Friendship is a relationship of mutual affection between people. It is a stronger form of interpersonal bond than an association. — Wikipedia
Roughly Ten Years Ago
Futuristic friendship comes from the web now.
Not so long ago, we would meet our new friends on the school ground. We would meet some at our work or bookstore, at a coffee shop, and it would be something physical. Now, it changed. Something in us shifted. It’s like reversing, and we must adapt to new types of friendships…or maybe that’s just me?
For introverts, the introduction to chats on the Internet or forums made it easier to express themselves. Don’t get me wrong. I’m one of those! I am not comfortable speaking to people or elaborating vocally on subjects. Social gatherings for me are of minimal importance.
Introverts Are Coming Out
I view social interactions as a handicap and futile. I fill out my social obligations and then retreat. It takes me up to a week to recover from social events. They are quite draining for me.
When chats came to existence, people like me, were able to find each other and exchange in a manner that we found acceptable. It was a real opportunity. It took off the social anxiety and replaced it with the comfort of our home.
Today, what was once a haven for the introverts, is turning into a place where meeting people of many masks conventional.
My mother taught me to play nice with others. Sometimes I wonder if she would have reinforced that “rule” if she met two friends I had. Let’s call them X and Y. They are kind people, don’t get me wrong, but work and friends don’t mix well.
The new era of online friending became harder to handle as social media grew. Now, it takes a higher percentage of our lives every second that passes. We are continually trying to keep up with the new demands. Facebook alone acquired MSN and created Messenger. While it does have its positive points, common sense becomes a necessity.
Introverts who felt safe, now are finding it harder to judge people: are they a good match to my personality or not? Harder to see when faceless. Who can see who is playing and who isn’t? Four years ago, I met a client who became a friend, who presented me with her relative, who presented me to another friend.
One of them is now one of my closest friends. I can tell him anything, share anything, I know he would take it to his grave. He is one of my greatest inspiration and a faithful friend. He is unique, and his way, wise. He was present at my wedding, and I wouldn’t change him for the world. He often put me back together after a fight with X and Y.
Keyboard and Mouse
Online friendships are just as valid as those people have in the physical world. The words touch us, create bonds beyond physical touch, makes us laugh and cry. There is no difference at the exception that thirty years ago, I wouldn’t have had friends in the USA or Europe. Now, I do.

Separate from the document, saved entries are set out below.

"P4/nmm", "lattice_lengths_A": [3.998, 3.998, 8.139], "face": "(101)", "cells_in_the_ending": 1, "outer_planes_before_relaxing": "As, As at 0.5 Å, Pa₂ at 1.4 Å, As at 2.3 Å", "on_the_relaxed_bare_face": "each element's outermost atom lies at a depth of 0.0 Å for As and 1.3 Å for Pa", "note": "The lattice lengths are the unstrained crystal's, and the bare levels the strained film's.", "bare_work_function_eV": 4.59}, "fit": "2 cells of PaAs₂(101) on 1 of Lu₂SiO₅(11-1), with [010] along [1-10], in 72.6 Å² and 176 atoms; the film is strained by +2.9% and −2.7% in the plane and +0.5% along its normal", "values": {"electron_barrier_eV": 2.83, "hole_barrier_eV": 3.69, "work_of_separation_J_per_m2": 1.35, "shortest_distance_across_A": 2.15, "interface_dipole_eV": 1.13}, "standard_errors": {}, "definitions": {"electron_barrier_eV": "The substrate's conduction edge less the Fermi level.", "hole_barrier_eV": "The Fermi level less the substrate's valence edge.", "work_of_separation_J_per_m2": "The energy to part the interface into two relaxed slabs, with the film still strained.", "shortest_distance_across_A": "The shortest distance between an atom of the substrate and one of the film.", "interface_dipole_eV": "How far joining raises the film's levels against the substrate's, from where a common vacuum level puts them."}, "search": ["the learned potential PET-MAD, with D3's dispersion, relaxed 32 placings, and has a work of separation of 1.58 J/m² for this one", "Lu₂SiO₅ ends, before relaxing and in one cell of its face, in LuO₂, LuSiO₃ at 0.9 Å, Lu₂O at 1.6 Å, O₂ at 2.0 Å (the cut goes through a plane of LuO₃, and leaves it partly filled, with LuO₂)", "PaAs₂ ends, before relaxing and in one cell of its face, in As, As at 0.5 Å, Pa₂ at 1.4 Å, As at 2.3 Å"], "other_endings": [], "bonding": "shortest distance across 2.15 Å (Pa–O, the film's atom first); contacts within 1.17 times their covalent radii and 0.7 Å of both atoms' shortest: Pa–O 4.1 per nm² at 2.15–2.55 Å, As–Lu 8.3 per nm² at 2.76–3.21 Å", "structure": {"cell_A": [[7.795, 0.0, 0.0], [-0.168, 9.313, 0.0], [0.0, 0.0, 50.4]], "symbols": "O O Lu O O Lu O Si O Lu Lu O O O Si O O Si O O O Lu Lu O Si O Lu O O Lu O O O O Lu O O Lu O Si O Lu Lu O O O Si O O Si O O O Lu Lu O Si O Lu O O Lu O O O O Lu O O Lu O Si O Lu Lu O O O Si O O Si O O O Lu Lu O Si O Lu O O Lu O O O O Lu O O Lu O Si O Lu Lu O O O Si O O Si O O O Lu Lu O Si O Lu O O Lu O O As As Pa Pa As As As As Pa Pa As As As As Pa Pa As As As As Pa Pa As As As As Pa Pa As As As As Pa Pa As As As As Pa Pa As As As As Pa Pa As As", "substrate_atoms": 128, "positions_from_the_learned_potential_A": [[3.35, 8.35, 7.36], [0.93, 3.57, 7.52], [3.95, 6.33, 7.73], [0.49, 0.86, 8.07], [2.92, 1.81, 8.22], [1.32, 8.33, 8.21], [5.24, 4.66, 8.14], [1.37, 2.22, 8.28], [2.16, 6.2, 8.66], [4.29, 0.45, 8.9], [0.43, 4.94, 9.03], [7.36, 7.1, 8.96], [4.71, 7.14, 9.51], [5.32, 2.29, 9.55], [5.16, 3.9, 9.55], [1.05, 2.71, 9.88], [2.41, 8.71, 9.98], [6.2, 7.62, 9.99], [6.01, 9.22, 10.08], [6.54, 4.28, 10.4], [3.87, 4.37, 10.45], [3.08, 6.43, 10.9], [7.05, 1.83, 10.85], [1.3, 5.29, 11.09], [2.05, 9.25, 11.49], [6.37, 7.04, 11.5], [2.28, 3.3, 11.58], [0.66, 0.2, 11.7], [3.12, 1.27, 11.69], [7.3, 5.18, 12.24], [2.68, 8.06, 12.39], [0.36, 3.14, 12.54], [6.13, 1.33, 12.78], [3.63, 5.74, 12.96], [6.78, 8.57, 13.05], [3.4, 3.17, 13.57], [5.83, 4.28, 13.61], [4.2, 1.12, 13.64], [0.07, 6.77, 13.7], [4.25, 4.53, 13.85], [4.99, 8.49, 14.2], [7.17, 2.66, 14.38], [3.22, 7.34, 14.44], [2.57, 0.09, 14.71], [7.66, 0.18, 14.92], [0.27, 4.58, 15.16], [0.13, 6.19, 15.22], [3.91, 5.03, 15.38], [5.32, 1.78, 15.41], [1.31, 0.62, 15.57], [1.16, 2.23, 15.63], [1.57, 6.63, 15.87], [6.66, 6.72, 16.08], [5.84, 8.78, 16.34], [2.06, 4.15, 16.41], [4.08, 7.63, 16.58], [4.98, 2.28, 16.94], [1.36, 0.04, 17.09], [5.03, 5.69, 17.15], [3.4, 2.53, 17.17], [5.83, 3.64, 17.21], [2.29, 7.55, 17.73], [5.6, 1.07, 17.83], [3.1, 5.48, 18.01], [1.1, 3.69, 18.24], [6.39, 8.1, 18.42], [1.91, 1.62, 18.52], [6.16, 5.54, 19.04], [0.8, 6.64, 19.08], [6.96, 3.49, 19.1], [2.84, 9.14, 19.16], [7.01, 6.89, 19.32], [0.12, 1.54, 19.67], [2.14, 5.02, 19.84], [6.16, 0.39, 19.91], [5.33, 2.46, 20.17], [2.63, 2.54, 20.38], [3.04, 6.94, 20.62], [2.89, 8.56, 20.68], [6.68, 7.4, 20.84], [0.29, 4.14, 20.87], [4.07, 2.98, 21.04], [3.93, 4.6, 21.09], [4.33, 9.0, 21.33], [1.63, 9.08, 21.54], [0.97, 1.83, 21.81], [4.82, 6.52, 21.88], [7.01, 0.68, 22.05], [-0.05, 4.64, 22.4], [4.13, 2.4, 22.55], [0.0, 8.05, 22.61], [6.17, 4.9, 22.64], [0.8, 6.0, 22.68], [5.22, 0.6, 23.2], [0.57, 3.44, 23.29], [5.83, 7.84, 23.5], [3.87, 6.0, 23.77], [1.39, 1.02, 23.88], [4.75, 3.96, 24.03], [1.15, 7.78, 24.56], [3.5, 9.07, 24.58], [1.9, 5.7, 24.58], [5.86, 2.17, 24.65], [1.91, 9.19, 24.8], [2.9, 3.73, 25.08], [4.81, 7.45, 25.41], [1.03, 2.63, 25.36], [0.37, 4.74, 25.97], [5.53, 4.59, 26.12], [5.95, 9.31, 26.01], [5.86, 1.58, 26.17], [1.65, 0.41, 26.3], [3.12, 6.09, 26.34], [6.87, 5.28, 26.77], [6.57, 6.85, 26.58], [7.2, 2.15, 26.9], [4.54, 1.97, 27.03], [3.66, 4.05, 27.14], [7.56, 8.62, 27.37], [2.0, 2.8, 27.4], [2.79, 6.92, 27.73], [7.03, 4.95, 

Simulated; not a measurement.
{"material": "amorphous Al₀.₈Ta₀.₂O₁.₇ on Ge", "family": "amorphous insulators on silicon, germanium and other cubic channels", "design": {"channel": "Ge", "host": "Al", "guest": "Ta", "share": 0.2, "nitrogen": 0}, "what": "one periodic stack of amorphous Al₀.₈Ta₀.₂O₁.₇ and Ge(001), with two interfaces", "formula": "Al40Ta10Ge88O101", "method": "A stack is periodic, with two abrupt interfaces on Ge(001), and has no native oxide, interlayer, hydrogen or fixed charge. The insulator has just enough extra anions to take the electrons of the faces' cut bonds. The insulator was melted and quenched between the faces by the learned potential PET-MAD, with every mass set to 25 u, under restraints that keep the channel whole, its back bonds free of anions, the anions apart and the film unpolarised. Then r²SCAN relaxed it for up to about eight steps at one k-point, with the channel's inner planes held, and lined up the two sides by the potentials at their atoms. The insulator's edges are medians over 6 cells of the glass alone, which PET-MAD quenched and r²SCAN relaxed. They are from PBE0 with 1/ε∞ of exact exchange, in one snapshot of PET-MAD's zero-point and 300 K vibrations. The channel's edges are HSE06's at r²SCAN's lattice, with the valence edge raised as spin–orbit coupling raises r²SCAN's. The code is our DFT code, but for the channel's lattice and spin–orbit shift and the glass's ε∞, which are VASP's.", "check_against_measurements": {"summary": "This method failed its check, against internal photoemission from one group on 12 channels and photoemission from seven groups on silicon. Between channels, a change in the insulator's conduction edge over the channel's valence edge was 0.68 eV off (root mean square), where 0.5 was allowed and predicting no change gives 0.70. A change of insulator was 0.69 eV off for electrons, against 0.64, and 0.87 for holes, against 0.92. Without silica, both were about twice as far off as predicting no change. Against internal photoemission, the conduction edges of insulators other than silica lay 0.5 eV too low on silicon, on average, and 0.5 eV too high on germanium. Barriers for holes were 0.7 eV too high on average, and Al₂O₃'s and HfO₂'s on silicon 0.9 to 2.3 eV too high. Nine of the alloy channels weren't compared, SiGe among them. The channel's gap, which the barrier for electrons subtracts, is unchecked, as are the density, the permittivity and the bonds.", "properties": {}}, "caveats": ["The potential feels no long-range field, and it sets where the ions near the interface end up, and so the interface's dipole. Melting eight pairs again in r²SCAN moved their mean barriers by up to 0.7 eV, and the standard errors leave that out.", "A stack has a gap if r²SCAN gives it over 0.3 eV at its one k-point. The others are averaged in, and the mean is unsound if they are the majority.", "By our own rule, a cell is partly crystallised if its cations' strongest Bragg peak is over half a perfect crystal's. Glassy ones have 0.15 to 0.4 of it, and some lie between.", "The hybrid's gaps of these glasses can miss those of real films by about 2 eV either way. Silica's is 9.9 eV against a measured 8.9 (Afanas'ev and Stesmans, 2000)."], "against_photoemission": "This very pair wasn't compared. In the check's Al₂O₃ on Ge, the insulator's conduction edge over the channel's valence edge is 0.58 eV above one group's measured value, and the barrier for holes is 0.48 eV above what follows from that group's gap of the insulator. This design may miss by another amount.", "this_stack": {"electron_barrier_ev": 2.937, "hole_barrier_ev": 3.543, "r2scan_gap_at_one_k_point_ev": 0.724}, "mean_of_all_stacks": {"electron_barrier_ev": 2.494, "hole_barrier_ev": 3.984, "percent_with_a_gap": 100.0}, 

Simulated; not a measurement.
{"film": "Mo", "face": "Mo(110)", "precursor": "MoF6", "co_reactants": ["HI", "H2"], "about": "A calculated cycle of thermal atomic layer deposition (ALD), in growth on one face of the film itself, so it says nothing of nucleation on another material. Its values are calculated, and use a measurement only where they say so. The precursor and the process may never have been tried, and volatility wasn't calculated. * marks an adsorbed species, (g) a gas and (s) a solid. Formulas show which atoms are joined, and no multiple bonds.", "caveat": "In rev-vdW-DF2's tests of this slab with Cl, CO and an adatom, a finer k-mesh than the energies' moved an energy of adsorption by up to 0.03 eV (1.5%), a wider cell (where the site was the same) by 0.02 eV (0.8%), and more held layers by 0.02 eV (0.9%), where the percentages are of those energies' mean size.", "series": ["Thermal ALD on Mo(110) with HI and then H2, in which the metal's precursor changes", "Thermal ALD on Mo(110) from MoF6, in which the co-reactant changes", "Thermal ALD from MoF6 and HI and then H2, in which the film or its face changes"], "conditions": "MoF6 at 10 Pa for 2 s, then HI at 100 Pa for 10 s, then H2 at 100 Pa for 10 s, each followed by 5 s in vacuum.", "method": {"slab": "The slab was cut from the crystal at rev-vdW-DF2's lattice (a = 3.149 Å), and is 6.7 Å thick, with its lowest 50% of atoms held.", "dft": "Plane-wave PAW DFT in our DFT code. Each adsorbed fragment and each step was calculated alone on a slab about 11 to 14 Å wide. Learned potentials proposed poses and paths, and rev-vdW-DF2 gave the structures and the adsorbates' harmonic vibrations. r²SCAN+rVV10, optB88-vdW and RPBE are single points on those. optB88-vdW is close kin to rev-vdW-DF2, so their agreement shows little. RPBE has no dispersion, and can leave a molecule unbound on those structures, which acts as a false barrier to its landing, so its kinetics means little for bulky precursors.", "network": "The steps were listed by rule: the loss of each ligand, the scissions of small fragments, chosen transfers of H and of ligands, and the ways to volatile products. A step outside that list may be faster. A metal complex or silane that any of our cycles doses is taken only in the pose in which it lands, even where a step makes it on the face. Some have a form that is lower by 0.2 to about 2 eV, so such a step can be far too slow.", "rates": "Harmonic transition-state theory, on the adsorbates' own modes less a saddle's lowest, with those under 50 cm⁻¹ raised to that, and ideal gases with their full entropy. There's no tunnelling, and equivalent paths count once. Diffusion and a molecule's landing in its adsorbed state are assumed to have no barrier. An atom joins or leaves a solid, with no barrier, as a bare adatom. On a flat face a lone one usually lies well above the solid, so the last ligand may leave more easily at a real step or island. A metal atom can also do so with one of the face's O, as at a kink, and in a further run with one halogen. Either can give etching, which may or may not be real. Where DFT's layers of a compound film's own elements, or of Al or Zn, gather into islands, atoms also pass straight between those and the solids, which can speed etching as well as growth, though a step's values are a lone adatom's. Other atoms first have to leave theirs.", "simulation": "Our own mean-field rate equations, with 15 sites a nm² and nothing fitted to measurements, ran from the clean face until the cycles repeated, or for 20 to 100 cycles. A longer run, or shorter time steps, can change an outcome, even one that isn't marked as still changing. By-products never return, one with a metal, Si or B but no C or H leaves no faster than its vapour pressure in that functional allows (where it isn't also a reactant, and the calculated solids and 100 Pa of O2 can make it up; RPBE's is often many powers of ten above the others', and can give false etching), and the face keeps its structure. In a cycle, residues stay on top and block the face, and a solid that their chemical potentials favour is only noted. The precursor was also run by itself, on the steps that all its cycles on this face share, and once more with its metal's carbides, nitrides, oxides and phosphides free to grow and one atomic layer of the film within reach. Any carbon of its own can also become graphite, with no barrier, in a third such run, and in no other. No other solid has a surface of its own, so the model can miss the growth of an oxide that ends a real window.", "crowding": "A fragment's binding weakens as in DFT's layers of it, or of one with the same two or more atoms other than H, and steeply beyond the densest, which a small cell can make too sharp for a large ligand. Any other, and NH3, is raised by the layer's spreading pressure times its van der Waals footprint, and if it's volatile by at most its binding. A gas with a calculated vapour pressure counts as volatile above 1e-4 Pa, a sharp switch that can itself set an onset. A metal complex's saddle is raised as its reactants are, and any other by the mean of its two sides. There are no hydrogen bonds between unlike species, so NH3 and H2O are hindered too much. In 267 of our rev-vdW-DF2 calculations of a fragment or a saddle in a layer of another, made after this rule was chosen, the mean rise was 0.60 eV, and 0.93 eV by this rule, whose mean error was 0.45 eV (68% of the rises' mean size). 67% of those layers were of O, H, NH or Cp, and 89% on pure metals. A full layer can jam, since a step's products need their whole size in it, which can give a false lack of growth. Growth can be very sensitive to those sizes: making one residue 7% smaller cut one cycle's a hundredfold, and giving fragments that differ only in H their own sizes, in place of one, moved some onsets by over 200 K, in several functionals alike. The model also assumes that H crowds only H, that bare metal atoms crowd only each other, that a co-reactant's own O, N, halogen, Si, B, Al or Zn species crowd only each other (but for O beside a halide or oxide precursor), and that all the rest crowd each other. In DFT's layers those groups do crowd each other. The assumption stands in for a real layer's defects and for reactions on top of it, so the groups' amounts can add up to more than a real face holds. One further run has a single group."}, "checks_against_measurements": ["This model missed our pass mark against published processes (70% of each outcome right, and temperatures within 50 K, better than guessing their median and 75% in order). So did an earlier version, whose cases guided its changes. It ran at its own doses, on flat faces, and is fitted to no case, but wasn't built blind to any. Growth counted, self-limited or not, at any temperature that the paper tried, unless one foreign solid stayed favoured. The figures are rev-vdW-DF2's. Its new cases are too few for a pass. Of 6 processes that grew the metal, it grew it in 3, but all of those are just old cases with one more dose. In 6 that grew an oxide or a nitride, it grew no metal, but nothing else either. For 7 precursors, its temperatures of decomposition were a mean 226 K from the published ones (43% of the absolute temperature; +162 K with its sign), or 123 K (24%; +37 K) if their carbon can become graphite, against 85 K for guessing their median. Many of the published ones are only upper bounds, and one is disputed. On the old cases, which are no test of the changes, it grew the metal in 19 of the 24 that did (RPBE in 4, and rev-vdW-DF2 in 1 if every adsorbate crowds every other), and wrongly in 3 of the 11 that didn't. It was off by 78 K (16%; +58 K) in 18 lowest reported temperatures of growth, against 47 K for guessing, and by 267 K (50%; +255 K) in 8 of decomposition, or 126 K (24%; +37 K) with graphite, against 86 K. Temperatures outside 50 to 650 °C count as those ends, and without graphite 9 of the 15 precursors didn't decompose below 650 °C. Most of the processes that grew the metal burn the ligands of Ru, Rh or Ir, and none confirms the model's growth from a chloride, or of a silicide or an aluminide.", "Against the tabulated enthalpies of 26 whole reactions of 12 precursors (halides, carbonyls and RuO₄), for each molecule of precursor, the mean absolute error was 1.57 eV (47% of the mean size) in rev-vdW-DF2, 1.59 (47%) in r²SCAN+rVV10, 1.94 (57%) in optB88-vdW and 1.76 (52%) in RPBE. Every one was too far uphill in every method, so the methods' spread doesn't show this error. VASP repeated three of them in all but RPBE, and was a further 0.05 to 0.36 eV uphill (2% to 13% of the error). In rev-vdW-DF2, 93 differences between them of over 0.3 eV (5.1 on average) were 15% off, and 95% had the right sign. So rev-vdW-DF2 missed our pass mark (0.5 eV and 15%). For 3 that burn two precursors' ligands, the mean absolute error was 5.53 eV (8.9% of the mean size) in rev-vdW-DF2, 4.46 (7.1%) in r²SCAN+rVV10, 5.67 (9.1%) in optB88-vdW and 4.88 (7.8%) in RPBE. So rev-vdW-DF2 missed our pass mark (the same).", "Against 15 barriers of small molecules on Ru, Rh, Ir and NiAl, derived from measurements (three are those of functionals that match molecular beams, one of them RPBE), the mean absolute error was 0.41 eV (46% of the mean size) in rev-vdW-DF2, 0.50 (55%) in r²SCAN+rVV10, 0.35 (39%) in optB88-vdW and 0.16 (18%) in RPBE. On average rev-vdW-DF2 put the 7 from the gas 0.56 eV (77%) too low, the 5 splittings on the surface 0.29 eV (31%) too low and the 3 recombinations 0.28 eV (22%) too high. In rev-vdW-DF2, 29 differences between them of over 0.2 eV (0.87 on average) were 58% off, and 86% had the right sign. So rev-vdW-DF2 missed our pass mark (0.2 eV and 25%, with differences under 50% off and 85% right in sign). RPBE met it. Trends between faces are barely tested. No measured case had a halogen, a precursor or a large ligand, or was on Mo or a silicide.", "Against 9 binding energies of H, O and small molecules on Ru, Rh and Ir, derived from measurements, the mean absolute error was 0.33 eV (29% of the mean size) in rev-vdW-DF2, 0.49 (43%) in r²SCAN+rVV10, 0.33 (29%) in optB88-vdW and 0.29 (25%) in RPBE. In rev-vdW-DF2, all of them were too strong. RPBE's error is mostly that of NH₃ and two alkanes, which it binds too weakly or not at all. In rev-vdW-DF2, 7 differences between them of over 0.2 eV (0.61 on average) were 25% off, and 100% had the right sign. So rev-vdW-DF2 missed our pass mark (0.2 eV and 25%, with differences under 50% off and 85% right in sign). Trends between faces are barely tested. No measured case had a halogen, a precursor or a large ligand, or was on Mo or a compound."], "this_network": {"fragments": 19, "steps": {"with a saddle": 15, "with an estimated top": 1, "dropped, since a fragment of theirs falls apart by itself": 3, "left out for want of a value": 1}, "layers": 3, "left_out": ["MoF6* + H* → MoF5* + HF*"]}, "how_steps_are_given": "Each functional's list is the reaction energy and the barrier (electronic, in eV), and log10 of the rate constant per second at 200, 300 and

It is a beautiful thing to break down the walls and has no more obstacle to uniting people. However, the hurt it can bring when those friendship end, are no less painful than those you can touch.
Chatting, video chats, and visits are three steps to complete the circle of creating a strong online friendship. They are steps that open your heart more to the experience. You worked for that friendship harder than most. The fall is therefore from higher as well.
Cybernetic Break Up
The hurt when X and Y decided that the work I’ve done for them wasn’t worth the money despite them agreeing to it, had me worried. For over four years, I was present for them and helped them build their website, platform, and videos.
I taught them techie routines they’d need to know to become an online presence in fantasy. They commissioned me over again, and that should’ve been enough to prove to them I was an excellent online freelancer.
X and Y thought otherwise. X and Y didn’t understand that website building is not a fixed priced but an hourly rate. So, the battle started roughly a month ago with keyboards and a mouse. An online friendship that ended in the vast online universe that is the Internet.
The Aftermath of an Introvert
Online friendships are no different than regular ones. Once we used letters, then phones, now texts and chats. Once we used a home camera with VHS to tape gatherings, now we either use video chat or phones. The intentions and personality of people remain the same.
The bottom line is, for the introvert that I am, the only way I found to explain my friendship with X and Y is this: Like an android, i.e., an artificial intelligent computerized machine, I’m used to people being part of my external day-to-day routine.
I grow accustomed to the presence of certain people, whether they are good or bad. I have specific external interactions with people, and it’s harder for me to integrate a new algorithm and delete the presence I am accustomed to without disturbing my current operating system.
Error! Corrupted Friendship File
Some advice that I received was wise. Other online friends say I should see it as an upgrade on my operating system. It takes time to adjust to the new routine. I believe it to be true.
Online or in the real world, friendship is something to be cautious about so that we don’t end up with broken trust. Online or not, emotions are part of being human, harder to control, and harder to upgrade.